A bloodied man was seen being helped out of a van in a video posted on social media. AFP could not immediately verify the authenticity of the footage.
Deadly industrial accidents are common in China, where safety regulations are often poorly enforced.
In March, a blast at a chemical plant in eastern Jiangsu province killed 78 people and injured hundreds.
The powerful explosion in the eastern city of Yancheng toppled several buildings in the industrial park, blew out windows of nearby homes and even dented metal garage doors.
Authorities detained two dozen people in connection with the March 21 blast, which prompted the government to order a nationwide inspection of chemical firms.
A week after that explosion, seven died following a blast at an electronics component manufacturer in the same province.

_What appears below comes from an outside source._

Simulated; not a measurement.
{"formula": "AlAs", "space_group": "F-43m", "property": "a first look at the phonon spectrum and its stability", "method": {"name": "harmonic phonons in a learned potential, starting from the crystal as relaxed in r²SCAN", "program": "the learned potential PET-OMat", "settings": {"potential": "PET-OMat"}, "run_in": "PET-OMat", "by_quantity": ["standard entropy: PET-OMat, harmonic, on a structure that the potential relaxed and DFT didn't, at 298 K", "heat capacity: PET-OMat, harmonic, at constant volume, on a structure that the potential relaxed and DFT didn't, at 298 K", "highest phonon at Γ without LO–TO splitting: PET-OMat, harmonic, on a structure that the potential relaxed and DFT didn't"], "in_general": "The potential, and not DFT, relaxes the crystal. Force constants come from moving each atom in a supercell. A potential has no electric fields or spins, so the LO–TO splitting is missing. In PET-MAD, 14 of 217 non-magnetic crystals known at room temperature have imaginary modes, and nine in ten of the stable ones' entropies lie within 8% of measured ones (CRC Handbook; Robie and Hemingway, 1995). The potential gives the forces, and no DFT is run. Our own scripts relax the crystal, and find the force constants and frequencies at the calculated wavevectors. phonopy interpolates, and the scripts sum over its modes."}, "notes": ["Dispersion: every mode's frequency in cm⁻¹ along three lines from Γ, in the reciprocal axes of the conventional cell, up to the wave that doubles the primitive cell. A point with * is interpolated."], "structure": {"cell": {"a": 5.678}, "sites": [["Al", "4a", 0, 0, 0], ["As", "4c", 0.25, 0.25, 0.25]], "relaxed_in": "r²SCAN", "starting_structure": "a measured one from the Crystallography Open Database"}, "values": {"has_no_imaginary_phonon_by_a_learned_potential": true, "lowest_optical_phonon_at_Γ_(negative_if_imaginary)_by_a_learned_potential_in_cm⁻¹": 348, "highest_phonon_at_Γ_without_the_LO_shift_by_a_learned_potential_in_cm⁻¹": 348, "lowest_phonon_among_the_waves_that_double_the_cell_(negative_if_imaginary)_by_a_learned_potential_in_cm⁻¹": 70, "most_imaginary_phonon_(negative_or_0_if_there_is_none)_by_a_learned_potential_in_cm⁻¹": 0, "top_of_the_phonon_spectrum_by_a_learned_potential_in_cm⁻¹": 385, "mean_phonon_frequency_by_a_learned_potential_in_cm⁻¹": 230, "ratio_of_the_lowest_phonon_gap's_upper_edge_to_its_lower_(1_if_there_is_no_gap)_by_a_learned_potential": 1.5, "zero-point_energy_by_a_learned_potential_in_meV_per_atom": 42.7, "vibrational_entropy_at_298_K_by_a_learned_potential_in_J/(K·mol_of_atoms)": 27.8, "harmonic_heat_capacity_at_298_K_by_a_learned_potential_in_J/(K·mol_of_atoms)": 22.1}, "notes_on_the_results": {"notes": ["Harmonic phonons in the learned potential PET-OMat, which learned PBE, from moving each atom in a supercell at least 16 Å across. The potential itself relaxed the crystal, to 23.53 Å³ per atom, and every value here is for that structure, which DFT didn't relax. The potential has no electric fields, so a polar insulator's LO–TO splitting is missing, and the top of its spectrum may be too low.", "Stability: no mode is imaginary at the wavevectors that were calculated, and the interpolation finds none between them, though it can miss a weak instability to a uniform strain.", "At Γ the optical modes are at 348 (×3) cm⁻¹. The whole spectrum's top is 385 cm⁻¹.", "On the zone's boundary, where a wave doubles the cell, the lowest mode at each point is 70 cm⁻¹ at L and 96 cm⁻¹ at X. The softest has 75% of its kinetic energy on As and 25% on Al, and moves the atoms mostly across the wavevector.", "Branches, with each element's share of their kinetic energy: 3 from 0 to 208 cm⁻¹ (80% As, 20% Al); 3 from 312 to 385 cm⁻¹ (80% Al, 20% As). The gap between them is 104 cm⁻¹ wide, and the frequency of its upper edge is 1.50 times that of its lower edge.", "The mean frequency is 230 cm⁻¹. By element it is 291 for Al and 168 for As. At 298 K the root-mean-square displacement along one axis is 0.097 Å for Al and 0.091 Å for As.", "The zero-point energy is 42.7 meV per atom, and the vibrational free energy, with it, is 1 meV per atom at 298 K, −114 at 600 K and −325 at 1000 K. At 298 K the entropy is 27.8 and the heat capacity at constant volume 22.1 J/(K·mol of atoms), which is 89% of 3R. These leave out anharmonicity, thermal expansion and any part of the electrons or spins.", "Along (ζ, 0, 0), ζ = 0: 0 (×3), 348 (×3); ζ = 1/4*: 47 (×2), 79, 342 (×2), 365; ζ = 1/2: 82 (×2), 144, 325 (×2), 384; ζ = 3/4*: 96 (×2), 190, 316 (×2), 382; ζ = 1: 96 (×2), 208, 316 (×2), 378.", "Along (ζ, ζ, 0), ζ = 0: as above; ζ = 1/4*: 48, 72, 110, 341, 342, 367; ζ = 1/2: 86, 125, 171, 325, 328, 349; ζ = 3/4*: 100, 132, 193, 314, 320, 351; ζ = 1: 96 (×2), 208, 316 (×2), 378.", "Along (ζ, ζ, ζ), ζ = 0: as above; ζ = 1/8*: 34 (×2), 77, 345 (×2), 360; ζ = 1/4: 59 (×2), 142, 338 (×2), 373; ζ = 3/8*: 70 (×2), 187, 335 (×2), 365; ζ = 1/2: 70 (×2), 205, 335 (×2), 355."]}, "run_times": {"this_calculation": ["The learned potential PET-OMat, relaxation, and finite-displacement phonons in a supercell (128 atoms, 12 displacements): 14 s on 4 vCPUs (AMD EPYC).", "phonopy, phonon spectrum and thermal properties from given force constants (2 atoms): 2 s on 4 vCPUs (AMD EPYC).", "phonopy, phonon dispersion from given force constants (2 atoms): 1 s on 4 vCPUs (AMD EPYC).", "Together these used 68 vCPU-seconds."]}}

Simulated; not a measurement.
{"series": "Permittivity and gap: perovskite ANbO₃, stress-free", "what_changes": "A", "about": "These values are gathered from the members' own records, and the series may have further members that aren't given here. A pair of members is compared in the methods that have both. The methods disagree on it if two put it in opposite orders, each by more than any stated margin, and it's otherwise too close to tell if one is within that margin. Signs are counted likewise. A percentage is null where the mean size is within the margin. Agreement between methods doesn't show that they're right.", "quantities": [{"quantity": "1000 over the mean static permittivity", "methods_and_checks": ["DFT in VASP at 0 K, in small ordered cells, from structures that the learned potential PET-MAD proposed. Each functional has its own relaxations. A ferroelectric cell's permittivity is that of one frozen domain. So a dopant or strain that makes it more polar can lower it here, and yet raise it at room temperature, by bringing the Curie point nearer. No such permittivity has a check against measurements. Of the checks against measurements that bear on such cells, r²SCAN+rVV10 passed 1 and missed 2, with 1 pending, as the members' records say."], "members": [{"member": "Ag", "note": "Its own record lists a doubt.", "r²SCAN+rVV10": 14.8, "PBEsol": 16.4, "LDA": 14.7}, {"member": "K", "note": "By formal charges, its ions' shifts give a polarisation in µC/cm² of 25.5 in r²SCAN+rVV10, 24.9 in PBEsol and 19.8 in the LDA. Its own record lists a doubt.", "r²SCAN+rVV10": 23.8, "PBEsol": 22.0, "LDA": 12.7}, {"member": "Na", "note": "By formal charges, its ions' shifts give a polarisation in µC/cm² of 39.4 in r²SCAN+rVV10, 35.2 in PBEsol and 35.2 in the LDA. Its own record lists a doubt.", "r²SCAN+rVV10": 23.9, "PBEsol": 19.1, "LDA": 19.3}, {"member": "Rb", "note": "Its own record lists a doubt.", "r²SCAN+rVV10": 36.3, "PBEsol": 31.2, "LDA": 17.2}], "agreement": {"margin": 0.4, "all methods": {"on_each_member's_sign": {"agree": 4, "disagree": 0}, "on_each_pair's_order": {"agree": 3, "disagree": 3}}, "PBEsol against r²SCAN+rVV10": {"on_each_member's_sign": {"agree": 4, "disagree": 0}, "on_each_pair's_order": {"agree": 5, "disagree": 0, "too_close_to_tell": 1}, "mean_difference": -2.52, "mean_absolute_difference_as_percent_of_the_mean_size": 13.5, "mean_absolute_difference_in_changes_between_members_as_percent_of_their_mean_size": 35.8}, "LDA against r²SCAN+rVV10": {"on_each_member's_sign": {"agree": 4, "disagree": 0}, "on_each_pair's_order": {"agree": 3, "disagree": 2, "too_close_to_tell": 1}, "mean_difference": -8.72, "mean_absolute_difference_as_percent_of_the_mean_size": 35.3, "mean_absolute_difference_in_changes_between_members_as_percent_of_their_mean_size": 98.3}}}, {"quantity": "the permittivity between fields of ±1 MV/cm along the most polarisable axis", "methods_and_checks": ["DFT in VASP at 0 K, in small ordered cells, from structures that the learned potential PET-MAD proposed. Each functional has its own relaxations. Of the checks against measurements that bear on such cells, r²SCAN+rVV10 passed none and missed 1, as the members' records say."], "members": [{"member": "Ag", "note": "The field switches it in r²SCAN+rVV10. Its own record lists a doubt.", "r²SCAN+rVV10": 294.0, "PBEsol": 265.0, "LDA": 228.0}, {"member": "K", "note": "The field switches it in the LDA. Its own record lists a doubt.", "r²SCAN+rVV10": 44.7, "PBEsol": 49.9, "LDA": 265.0}, {"member": "Na", "note": "Its own record lists a doubt.", "r²SCAN+rVV10": 42.8, "PBEsol": 55.1, "LDA": 53.5}, {"member": "Rb", "note": "The field switches it in the LDA. Its own record lists a doubt.", "r²SCAN+rVV10": 32.2, "PBEsol": 38.6, "LDA": 301.0}], "agreement": {"margin": 6.8, "all methods": {"on_each_member's_sign": {"agree": 4, "disagree": 0}, "on_each_pair's_order": {"agree": 1, "disagree": 4, "too_close_to_tell": 1}}, "PBEsol against r²SCAN+rVV10": {"on_each_member's_sign": {"agree": 4, "disagree": 0}, "on_each_pair's_order": {"agree": 5, "disagree": 0, "too_close_to_tell": 1}, "mean_difference": -1.28, "mean_absolute_difference_as_percent_of_the_mean_size": 12.8, "mean_absolute_difference_in_changes_between_members_as_percent_of_their_mean_size": 15.9}, "LDA against r²SCAN+rVV10": {"on_each_member's_sign": {"agree": 4, "disagree": 0}, "on_each_pair's_order": {"agree": 1, "disagree": 4, "too_close_to_tell": 1}, "mean_difference": 108.0, "mean_absolute_difference_as_percent_of_the_mean_size": 136.8, "mean_absolute_difference_in_changes_between_members_as_percent_of_their_mean_size": 154.2}}}, {"quantity": "the gap, in eV", "methods_and_checks": ["DFT in VASP at 0 K, in small ordered cells, from structures that the learned potential PET-MAD proposed. Each functional has its own relaxations, but for the hybrids and any G₀W₀, which are on the r²SCAN+rVV10 structures. Of the checks against measurements that bear on such cells, HSE06 passed 1 and missed none, as the members' records say."], "members": [{"member": "Ag", "note": "Its own record lists a doubt.", "r²SCAN+rVV10": 2.01, "PBEsol": 1.63, "LDA": 1.45, "HSE06": 3.07, "dielectric-dependent hybrid": 2.86}, {"member": "K", "note": "Its own record lists a doubt.", "r²SCAN+rVV10": 2.61, "PBEsol": 2.15, "LDA": 1.92, "HSE06": 3.57, "dielectric-dependent hybrid": 3.73, "G₀W₀": 3.87}, {"member": "Na", "note": "Its own record lists a doubt.", "r²SCAN+rVV10": 3.31, "PBEsol": 2.7, "LDA": 2.72, "HSE06": 4.3, "dielectric-dependent hybrid": 4.52}, {"member": "Rb", "note": "Its own record lists a doubt.", "r²SCAN+rVV10": 2.5, "PBEsol": 2.04, "LDA": 1.81, "HSE06": 3.47, "dielectric-dependent hybrid": 3.69}], "agreement": {"margin": 0.02, "all methods": {"on_each_member's_sign": {"agree": 4, "disagree": 0}, "on_each_pair's_order": {"agree": 6, "disagree": 0}}, "PBEsol against r²SCAN+rVV10": {"on_each_member's_sign": {"agree": 4, "disagree": 0}, "on_each_pair's_order": {"agree": 6, "disagree": 0}, "mean_difference": -0.477, "mean_absolute_difference_as_percent_of_the_mean_size": 18.3, "mean_absolute_difference_in_changes_between_members_as_percent_of_their_mean_size": 17.2}, "LDA against r²SCAN+rVV10": {"on_each_member's_sign": {"agree": 4, "disagree": 0}, "on_each_pair's_order": {"agree": 6, "disagree": 0}, "mean_difference": -0.632, "mean_absolute_difference_as_percent_of_the_mean_size": 24.3, "mean_absolute_difference_in_changes_between_members_as_percent_of_their_mean_size": 12.2}, "HSE06 against r²SCAN+rVV10": {"on_each_member's_sign": {"agree": 4, "disagree": 0}, "on_each_pair's_order": {"agree": 6, "disagree": 0}, "mean_difference": 0.995, "mean_absolute_difference_as_percent_of_the_mean_size": 38.2, "mean_absolute_difference_in_changes_between_members_as_percent_of_their_mean_size": 8.0}, "dielectric-dependent hybrid against r²SCAN+rVV10": {"on_each_member's_sign": {"agree": 4, "disagree": 0}, "on_each_pair's_order": {"agree": 6, "disagree": 0}, "mean_difference": 1.09, "mean_absolute_difference_as_percent_of_the_mean_size": 41.9, "mean_absolute_difference_in_changes_between_members_as_percent_of_their_mean_size": 28.7}}}]}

In November, a gas leak at a plant in the northern Chinese city of Zhangjiakou — which will host the 2022 Winter Olympics — killed 24 people and injured 21 others.
Leaked chloroethylene came in contact with a fire source causing the explosion, authorities said in a February report, which also claimed the Chinese chemical firm responsible for the accident had concealed information and misled investigators. In 2015, China suffered one of its worst industrial accidents when giant chemical blasts in the northern port city of Tianjin killed at least 165 people.